Ok I will split up this patch into two.

>
> Also your subject line want's a proper prefix.

OK will fix.

>
> > diff --git a/kernel/sched/clock.c b/kernel/sched/clock.c
> > index c2b2859ddd82..9f9fe658f8a5 100644
> > --- a/kernel/sched/clock.c
> > +++ b/kernel/sched/clock.c
> > @@ -192,8 +192,11 @@ void clear_sched_clock_stable(void)
> >
> > smp_mb(); /* matches sched_clock_init_late() */
> >
> > - if (static_key_count(&sched_clock_running.key) == 2)
> > + if (static_key_count(&sched_clock_running.key) == 2) {
> > + WARN_ONCE(sched_clock_stable(),
> > + "sched clock is now marked unstable.");
>
> What's the WARN for here? That backtrace is largely uninteresting.

OK to be consistent with other parts of the code, I will replace this with
pr_warn()

>
> > - if (can_stop_full_tick(cpu, ts))
> > + if (can_stop_full_tick(cpu, ts)) {
> > tick_nohz_stop_sched_tick(ts, cpu);
> > - else if (ts->tick_stopped)
> > - tick_nohz_restart_sched_tick(ts, ktime_get());
> > + } else {
> > + /*
> > + * Don't allow the user to think they can get
> > + * full NO_HZ with this machine.
> > + */
> > + WARN_ONCE(tick_nohz_full_running,
> > + "NO_HZ_FULL will not work for the current system.");
>
> can_stop_full_tick() returning false can be transient and then the user
> still has no idea _why_ this is printed.
>
> Also assume the user/admin starts perf and knows he's going to disturb
> NOHZ full, then _why_ would he be interested in that warning.
>

If NOHZ is disabled intentionally, that is not an interesting case. I am
worried about the situation where the user specifies NOHZ option in the
kernel commandline and the kernel silently disabled this because of one or
more limitations in the system. I want to address this. All the reasons
specified in the following commit is still true:

commit e12d0271774fea9fddf1e2a7952a0bffb2ee8e8b
Author: Steven Rostedt <rostedt@xxxxxxxxxxx>
Date: Fri May 10 17:12:28 2013 -0400

nohz: Warn if the machine can not perform nohz_full

If the user configures NO_HZ_FULL and defines nohz_full=XXX on the
kernel command line, or enables NO_HZ_FULL_ALL, but nohz fails
due to the machine having a unstable clock, warn about it.

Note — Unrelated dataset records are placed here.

Relaxed point defects in Ga4SnSe7 (Pc)

Each is one defect in a periodic cell, named by the atoms that it adds and removes. Nearby atoms may have rearranged, and its site needn't be the most stable one. Unless it was free, the lattice is the bulk crystal's, which may come from another functional.

One interstitial Sn atom (Ga16Se28Sn5, charge +3, atomic moments summing to 0.7 μB), loosely relaxed in r2SCAN+rVV10:
49
Lattice="7.5894 -6.6773 -0.0076 7.5894 6.6773 -0.0076 -3.7566 0 12.4916" pbc="T T T"
Ga 7.528 -6.065 0.036
Ga 11.354 0.52 0.018
Ga 9.414 -2.774 0.069
Ga 9.503 3.833 0.133
Sn 5.573 2.61 2.023
Se 3.905 0.389 2.343
Sn 5.569 -4.105 2.373
Se 9.786 -2.718 2.4
Se 11.462 0.368 2.432
Se -0.098 0.476 2.431
Se 7.455 0.502 2.384
Se 9.845 3.936 2.451
Ga 1.931 1.676 2.884
Ga 9.476 1.659 2.987
Se 7.609 -1.687 5.204
Se 5.666 1.657 5.188
Se 7.562 5.004 5.156
Se 5.568 -4.894 5.393
Se 1.939 1.684 5.429
Se 11.415 -1.792 5.473
Se 9.66 1.746 5.481
Se 3.815 -1.904 5.577
Ga 1.916 -0.639 6.21
Ga 5.684 -0.581 6.195
Ga 7.589 2.799 6.188
Ga 5.722 6.229 6.212
Ga 7.483 -3.85 6.341
Ga 9.475 -0.538 6.261
Sn 4.042 2.69 7.096
Se 7.051 2.793 8.493
Se 1.947 -0.499 8.626
Se 5.572 -0.383 8.614
Se -1.927 -0.167 8.65
Se 7.898 -3.842 8.654
Sn 3.841 -2.529 8.741
Se 9.45 -0.119 8.663
Ga -0.085 -1.657 9.231
Ga 7.567 -1.586 9.272
Sn 3.724 4.791 9.329
Se 5.669 -4.987 11.471
Se 5.674 1.662 11.512
Se 0.128 -1.787 11.649
Se 3.671 -1.816 11.654
Se 7.725 -1.75 11.69
Se 1.905 1.787 11.753
Se 9.451 1.873 11.843
Se 3.644 4.91 11.948
Ga -0.014 0.495 12.421
Ga 3.784 0.433 12.456

One interstitial Sn atom (Ga16Se28Sn5, charge +1, atomic moments summing to 0.6 μB), loosely relaxed in r2SCAN+rVV10:
49
Lattice="7.5894 -6.6773 -0.0076 7.5894 6.6773 -0.0076 -3.7566 0 12.4916" pbc="T T T"
Ga 7.532 -6.101 0.047
Ga 11.381 0.52 0.034
Ga 9.433 -2.759 0.063

Relaxed structures from a DFT study of a Si dangling bond (backed by three N) near the interface of SiO2 on Si3N4 (model 2)

They can include metastable forms and reference structures, such as a clean host or a free molecule. Learned potentials proposed many of the starting structures, and made any amorphous part.

A periodic cell (H33N162O144Si188, net moment 1 μB), relaxed in HSE06:
527
Lattice="11.3 11.3 0 -11.3 11.3 0 -0.2279 0.9257 25.4412" pbc="T T T"
O -1.444 2.137 0.101
O 3.107 3.388 0.134
O -0.81 9.267 0.116
Si -9.784 11.962 0.145
Si 1.516 11.962 0.145
O -1.443 13.437 0.1
O 3.107 14.689 0.134
O -0.81 20.566 0.116
H -4.998 5.016 0.379
H -4.997 16.317 0.377
H -8.869 9.174 0.685
H 2.431 9.175 0.684
N -4.071 5.168 0.758
O -0.628 6.542 0.828
N -4.071 16.468 0.756
O -0.627 17.842 0.828
N 2.086 5.812 0.867
H -3.689 8.986 0.924
H 7.611 8.986 0.922
Si -2.59 12.588 0.9
Si 8.709 12.587 0.9
N 2.087 17.112 0.867
O -8.389 12.231 0.971
O 2.911 12.231 0.972
H 2.618 6.624 1.159
N -4.332 8.276 1.228
N 6.969 8.276 1.226
N -10.972 11.457 1.245
N 0.329 11.458 1.245
H 2.619 17.924 1.16
Si 0.232 9.708 1.291
Si 0.232 21.007 1.291
N -3.96 13.642 1.353
N 7.34 13.642 1.354
N 1.834 9.102 1.498
Si -8.207 13.768 1.474
Si 3.094 13.769 1.475
N 1.834 20.401 1.498
N -1.72 4.224 1.557
N -1.72 15.524 1.557
Si -3.995 6.614 1.662
Si -3.994 17.914 1.661
Si -3.421 3.948 1.794
Si -3.42 15.248 1.793
H -5.64 11.733 1.907
H 5.66 11.733 1.908
N 1.572 2.991 2.219
Si 1.721 4.802 2.209
Si -1.117 5.734 2.171
N 1.573 14.291 2.219
Si 1.721 16.102 2.209
Si -1.117 17.035 2.171
Si -5.291 13.079 2.397
Si 6.009 13.079 2.398
N -5.448 6.652 2.529
N 5.852 6.653 2.526
Si -5.433 8.338 2.548
Si 5.867 8.339 2.546
N -2.087 12.138 2.505
N 9.213 12.137 2.505
N -6.812 14.024 2.484
N 4.488 14.025 2.485
N -2.573 6.5 2.749
N -2.573 17.8 2.748
N -0.498 9.77 2.826
Si -0.499 11.49 2.77
Si 10.801 11.49 2.77
N -0.498 21.069 2.826
N -6.988 8.903 2.931
N 4.312 8.905 2.929
N 0.361 5.537 3.04
Si -8.625 9.31 3.009
Si 2.675 9.311 3.007
N 0.361 16.837 3.04
H 5.347 6.01 3.101
H 5.347 17.309 3.103
H -1.169 9.131 3.218
H -1.169 20.431 3.219
H -8.593 11.671 3.267
H 2.708 11.672 3.267
N -3.815 4.253 3.489
N -3.816 15.553 3.487
N 2.753 4.874 3.576
N 2.753 16.174 3.577
N -8.486 10.848 3.831
N 2.814 10.85 3.83
Si 1.104 2.443 3.889
Si 1.104 13.743 3.89
Si -7.511 14.813 3.93
Si 3.789 14.813 3.932
Si -2.845 12.529 4.003
Si 8.455 12.529 4.004
N -4.51 13.035 3.969
N 6.79 13.034 3.97
N 0.268 0.939 4.112
N -4.84 8.921 4.109
N 6.461 8.921 4.107
N 0.268 12.24 4.112
Si -3.138 5.666 4.169
N 1.952 8.285 4.185
Si -3.138 16.966 4.168
N 1.952 19.583 4.187
H 0.996 8.599 4.338
H 0.996 19.898 4.34
Si 1.212 5.069 4.487
Si 1.212 16.369 4.487
Si -6.5 8.795 4.611
Si 4.8 8.796 4.608
N -8.638 13.698 4.593
N 2.662 13.698 4.595
Si -4.591 14.63 4.72
Si 6.709 14.629 4.721
N 0.344 3.627 4.906
N 0.344 14.928 4.906
N -2.124 2.44 5.055
N -2.124 13.741 5.054
N -6.251 15.054 5.061
N 5.05 15.054 5.063
N -1.735 5.454 5.198
N -4.282 6.415 5.232
N -7.056 7.208 5.193
N 4.244 7.21 5.191
N -2.459 11.264 5.186
N 8.841 11.264 5.187
N -1.736 16.754 5.197
N -4.282 17.715 5.23
Si -3.992 8.122 5.341
Si 7.308 8.122 5.339
Si 2.583 7.419 5.499
N -2.31 8.237 5.53
Si -7.966 11.135 5.463
Si 3.335 11.136 5.463
Si 2.583 18.718 5.5
N -2.31 19.538 5.528
Si -1.229 3.833 5.616
Si -1.23 15.133 5.615
N 1.752 5.913 5.802
Si -10.89 11.568 5.776
Si 0.411 11.569 5.776
N 1.752 17.212 5.804
N -7.058 9.778 5.868
N 4.243 9.779 5.866
N -0.108 9.902 5.926
N -0.108 21.202 5.925
Si -1.851 9.844 5.958
Si 9.449 9.844 5.958
Si -5.772 6.703 6.149
Si 5.527 6.703 6.147
N -7.034 12.404 6.213
N 4.266 12.403 6.215
Si -8.465 13.328 6.244
Si 2.835 13.328 6.245
N -9.337 11.803 6.344
N 1.963 11.803 6.345
Si -2.097 12.563 6.294
Si 9.203 12.563 6.295
N -3.951 15.096 6.266
N 7.349 15.095 6.268
Si -1.741 6.778 6.376
Si -1.741 18.078 6.374
N -5.061 8.223 6.712
N 6.239 8.223 6.71
Si -6.439 15.155 6.817
Si 4.862 15.154 6.818
N -0.539 1.156 6.922
N -0.539 12.457 6.922
N 2.055 8.028 7.058
Si 0.509 8.801 7.137
N 2.055 19.327 7.059
Si 0.51 20.101 7.137
N -0.292 7.207 7.152
Si -5.979 9.577 7.231
Si 5.32 9.577 7.23
N -8.114 14.773 7.156
N 3.188 14.773 7.157
N -0.292 18.507 7.152
Si 1.259 6.456 7.322
Si -4.095 16.478 7.348
N -5.842 16.756 7.298
N 5.46 16.755 7.3
Si 1.258 17.756 7.323
N -1.138 3.803 7.421
Si -4.093 5.176 7.35
N -1.138 15.105 7.421
N -2.511 10.04 7.526
N 8.789 10.038 7.527
N -5.168 11.06 7.502
N 6.132 11.059 7.503
N -2.721 6.171 7.65
N -3.102 12.743 7.647
N 8.199 12.741 7.647
N -2.722 17.473 7.647
Si -6.274 12.365 7.725
Si 5.027 12.364 7.727
Si -4.006 14.153 7.737
Si 7.295 14.151 7.739
N -5.675 13.948 7.825
N 5.626 13.946 7.827
Si -0.469 2.368 8.135
Si -3.609 11.169 8.134
Si 7.691 11.166 8.136
Si -0.47 13.67 8.135
H -2.185 9.38 8.219
H -2.199 20.668 8.217
N 1.127 2.645 8.627
Si 2.362 3.796 8.607
Si -2.031 4.833 8.572
N 0.103 9.511 8.606
H -0.13 10.493 8.573
N 1.127 13.946 8.627
Si 2.362 15.096 8.608
Si -2.034 16.135 8.57
N 0.109 20.815 8.605
H -0.142 21.792 8.569
N -3.599 4.146 8.748
N 1.818 5.479 8.664
N -6.674 9.36 8.742
N 4.621 9.358 8.739
N -3.601 15.448 8.745
N 1.817 16.779 8.665
H -7.148 8.472 8.947
H 4.15 8.469 8.944
N -7.034 12.098 9.289
N 4.268 12.095 9.292
H -3.592 11.011 9.56
H 7.708 11.011 9.561
N -0.931 1.906 9.828
N -0.932 13.209 9.828
N -1.213 5.243 10.018
Si -6.798 10.523 9.96
Si 4.503 10.518 9.959
N -1.222 16.548 10.018
Si 2.208 6.404 10.057
N 3.694 7.272 10.056
N -8.084 14.722 10.131
N 3.216 14.72 10.132
Si 2.208 17.704 10.057
N 3.696 18.57 10.056
Si 0.728 2.164 10.238
Si 0.022 8.822 10.156
Si 0.727 13.467 10.238
Si 0.026 20.126 10.155
H 4.574 6.837 10.294
H 4.573 18.131 10.295
N 1.36 7.833 10.411
N 1.362 19.134 10.41
Si -7.73 13.068 10.519
Si 3.569 13.065 10.52
N -1.542 8.115 10.599
H -4.231 8.418 10.593
N -1.541 19.422 10.602
N -9.35 12.447 10.798
N 1.947 12.448 10.798
N -8.216 10.07 10.933
N 3.083 10.07 10.932
Si -1.662 6.509 11.064
Si 2.891 8.4 11.106
N 0.23 10.176 11.149
Si -1.67 17.817 11.062
Si 2.894 19.7 11.106
N 0.717 3.522 11.249
N -5.539 10.715 11.155
N 5.764 10.699 11.156
N -3.443 12.869 11.241
N 7.855 12.868 11.242
N 0.715 14.827 11.247
N 0.233 21.476 11.152
Si -3.027 8.661 11.383
N -2.694 10.333 11.439
N 8.607 10.338 11.443
Si -1.787 13.288 11.375
Si 9.513 13.283 11.375
H -4.05 13.667 11.385
H 7.251 13.668 11.388
Si -3.044 19.961 11.39
Si 2.298 3.977 11.512
Si -0.594 4.506 11.507
Si 1.715 10.958 11.548
Si 2.297 15.277 11.512
Si -0.598 15.812 11.505
N 2.255 5.623 11.584
O -3.239 6.319 11.607
Si -9.582 10.959 11.55
N 2.256 16.924 11.586
O -3.256 17.642 11.604
Si 7.291 11.35 11.742
Si -4.009 11.351 11.74
Si -1.152 10.633 12.014
Si -1.149 21.929 12.018
N -6.883 12.91 12.102
N 4.417 12.901 12.101
N -1.77 3.498 12.189
N -1.771 14.802 12.188
N -0.577 6.036 12.341
N -0.585 17.343 12.338
O 4.647 5.378 12.414
N -0.847 12.281 12.414
N 10.454 12.279 12.415
O 4.648 16.673 12.412
Si -6.194 11.37 12.592
Si 5.106 11.36 12.592
N 3.239 7.872 12.692
N 3.247 19.172 12.691
Si 3.266 6.192 12.835
Si 3.27 17.491 12.834
O 7.052 15.244 12.936
O -4.25 15.25 12.935
O 2.689 3.393 12.955
O 2.69 14.688 12.952
N -3.124 8.252 13.099
N -3.117 19.554 13.12
Si -3.485 6.58 13.257
N -9.736 11.216 13.294
N 1.563 11.212 13.293
Si -3.49 17.887 13.264
H -7.7 8.519 13.377
H 3.599 8.519 13.374
N -4.662 11.399 13.384
N 6.636 11.395 13.385
Si -5.558 16.065 13.425
Si 5.743 16.061 13.423
Si -2.716 3.901 13.537
O -7.226 10.517 13.476
O 4.072 10.51 13.477
Si -7.367 13.844 13.492
Si 3.933 13.839 13.49
Si -2.718 15.205 13.536
N -0.993 10.146 13.654
N -0.988 21.447 13.659
Si -0.046 11.574 13.811
Si -0.044 22.877 13.812
O -4.919 6.186 13.938
O -4.923 17.489 13.945
N -2.42 5.501 14.116
Si -0.886 6.285 14.055
N -2.421 16.805 14.113
Si -0.887 17.589 14.054
O -6.341 14.882 14.228
O 4.959 14.877 14.225
Si -2.115 9.053 14.265
Si -8.393 11.285 14.309
Si 2.906 11.281 14.308
Si -2.107 20.357 14.28
O 2.892 5.769 14.354
O 2.896 17.068 14.354
O -7.837 12.788 14.611
O 3.461 12.784 14.609
O -1.205 7.757 14.72
O -2.538 14.118 14.731
O 8.766 14.115 14.732
O -1.196 19.058 14.73
O 0.327 5.704 14.943
O 0.328 17 14.935
Si -4.365 11.005 15.036
Si 6.936 11.006 15.039
O -3.124 9.93 15.236
O 8.183 9.94 15.246
O 0.068 0.895 15.271
O 0.068 12.192 15.27
Si 1.822 5.568 15.547
Si 1.823 16.867 15.543
O -5.681 10.324 15.713
O 5.62 10.323 15.714
O -8.407 10.549 15.738
O 2.893 10.546 15.738
O -4.142 12.396 15.875
O 7.155 12.399 15.876
O 1.881 4.076 16.173
Si -3.017 13.521 16.168
Si 8.283 13.521 16.169
O 1.881 15.376 16.171
Si -7.041 10.153 16.553
Si 4.259 10.153 16.553
O 2.186 6.67 16.675
O 2.183 17.971 16.671
Si -0.33 0.878 16.844
Si -0.329 12.178 16.842
O -7.253 8.607 16.934
O 4.049 8.607 16.936
O -1.867 12.658 16.931
O 9.432 12.656 16.934
O -3.479 14.817 17.058
O 7.822 14.818 17.057
O 3.047 13.35 17.349
Si 1.789 3.048 17.413
O -2.297 5.97 17.419
O -8.255 13.349 17.35
Si 1.79 14.348 17.412
O -2.297 17.269 17.42
O 0.485 2.105 17.477
O -0.638 8.09 17.542
O 0.047 10.716 17.478
O 0.487 13.404 17.474
O -0.64 19.39 17.544
O 0.047 22.015 17.479
Si 2.958 7.675 17.68
Si 2.957 18.975 17.678
O -6.967 11.083 17.867
O 4.333 11.083 17.867
Si -3.407 4.883 17.951
Si -3.407 16.181 17.951
O -4.897 5.554 18.071
O -4.898 16.853 18.072
Si 0.24 9.275 18.244
Si 0.24 20.575 18.245
Si -1.206 6.777 18.322
O 1.791 8.683 18.311
Si -1.206 18.076 18.323
O 1.79 19.982 18.311
Si -7.535 12.451 18.472
Si 3.765 12.452 18.471
O 3.939 18.072 18.648
O 3.94 6.773 18.651
O 1.778 3.88 18.789
O 0.078 5.881 18.773
O 1.777 15.18 18.787
O 0.078 17.181 18.773
O -6.335 13.36 19.053
O 4.966 13.36 19.053
Si -6.049 17.242 19.177
Si 5.25 17.242 19.176
O -2.823 4.552 19.418
O -2.823 15.851 19.418
Si 0.826 4.786 19.716
O -1.911 7.314 19.685
O -0.443 9.478 19.725
O -8.575 12.117 19.686
O 2.725 12.118 19.685
Si 0.826 16.085 19.716
O -1.911 18.613 19.686
O -0.443 20.777 19.726
O -6.612 15.864 19.82
O 4.688 15.864 19.819
O -2.53 13.413 20.118
O 8.77 13.414 20.118
O -0.382 3.868 20.334
Si -6.35 14.365 20.32
Si 4.95 14.366 20.32
O -0.382 15.167 20.333
Si -1.985 3.641 20.444
O -5.299 6.735 20.384
Si -1.985 14.94 20.443
O -5.298 18.034 20.385
Si -1.428 8.531 20.633
Si -1.429 19.83 20.634
O 1.873 5.439 20.768
O -4.866 11.762 20.793
O 6.435 11.763 20.793
O 1.873 16.737 20.768
Si -3.825 12.991 21.002
Si 7.476 12.992 21.002
O -4.877 14.251 21
O 6.423 14.252 21
O -2.768 9.195 21.263
Si -8.356 12.447 21.261
Si 2.944 12.447 21.26
O -7.563 13.886 21.314
O 3.737 13.887 21.314
O -2.769 20.494 21.263
O -0.517 7.972 21.849
O -0.518 19.272 21.85
O -2.414 4.013 21.947
O -7.321 11.349 21.875
O 3.979 11.349 21.873
O -2.414 15.312 21.947
Si -5.396 6.509 21.995
Si -5.395 17.808 21.996
Si 2.655 6.038 22.077
Si -5.734 11.329 22.131
Si 5.566 11.329 22.13
O -9.773 12.402 22.051
O 1.528 12.402 22.051
Si 2.655 17.338 22.076
O 4.279 6.257 22.21
O 2.101 7.551 22.176
O 4.279 17.557 22.209
O 2.1 18.851 22.175
O -5.195 9.864 22.41
O 6.105 9.864 22.409
O -3.14 12.624 22.432
O 8.16 12.625 22.432
Si -3.777 9.113 22.548
Si 7.522 9.113 22.548
O 1.116 9.925 22.576
O -4.673 16.507 22.596
O 6.626 16.508 22.595
O 1.116 21.225 22.576
O -4.426 7.627 22.711
Si 0.813 8.355 22.679
O -4.427 18.928 22.712
Si 0.813 19.655 22.679
Si -10.509 11.401 23.12
Si 0.792 11.402 23.119
Si -3.39 4.435 23.169
Si -3.389 15.734 23.169
O 2.139 5.057 23.253
O 2.139 16.357 23.254
O -0.818 11.544 23.373
O 10.482 11.543 23.373
O -5.427 12.247 23.454
O 5.873 12.247 23.454
O -2.914 9.821 23.756
O 8.385 9.821 23.756
Si -3.965 12.879 23.804
Si 7.335 12.879 23.804
O -4.06 14.474 23.948
O 7.24 14.474 23.948
O -2.414 5.186 24.214
O 0.577 7.977 24.216
O -2.413 16.486 24.214
O 0.578 19.277 24.216
Si -1.946 10.963 24.442
Si 9.354 10.963 24.442
O 1.041 2.838 24.565
Si 1.561 4.384 24.595
O -9.798 11.623 24.57
O 1.503 11.623 24.57
O 1.042 14.139 24.565
Si 1.562 15.684 24.595
N 0.146 5.262 25.082
N -3.054 12.205 25.119
N 8.246 12.205 25.119
N 0.147 16.562 25.082
Si -1.443 4.666 25.428
Si 0.422 6.942 25.414
Si -1.442 15.966 25.427
Si 0.423 18.242 25.415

We do not want users thinking that they are getting the benefit
of nohz when their machine can not support it.

Signed-off-by: Steven Rostedt <rostedt@xxxxxxxxxxx>
Cc: Paul E. McKenney <paulmck@xxxxxxxxxxxxxxxxxx>
Cc: Ingo Molnar <mingo@xxxxxxxxxx>
Cc: Andrew Morton <akpm@xxxxxxxxxxxxxxxxxxxx>
Cc: Thomas Gleixner <tglx@xxxxxxxxxxxxx>
Cc: H. Peter Anvin <hpa@xxxxxxxxx>
Cc: Peter Zijlstra <peterz@xxxxxxxxxxxxx>
Cc: Borislav Petkov <bp@xxxxxxxxx>
Cc: Li Zhong <zhong@xxxxxxxxxxxxxxxxxx>
Signed-off-by: Frederic Weisbecker <fweisbec@xxxxxxxxx>

This log was removed from the kernel in commit

commit 4f49b90abb4aca6fe677c95fc352fd0674d489bd
Author: Frederic Weisbecker <fweisbec@xxxxxxxxx>
Date: Wed Jul 22 17:03:52 2015 +0200

sched-clock: Migrate to use new tick dependency mask model

Instead of checking sched_clock_stable from the nohz subsystem to
verify
its tick dependency, migrate it to the new mask in order to include it
to the all-in-one check.


and it seems to me that the removal of the log defeats the purpose that
commit e12d0271774fea9fddf tried to serve.

Please enlighten me as to how to achieve this and I will cook up
something.

Ani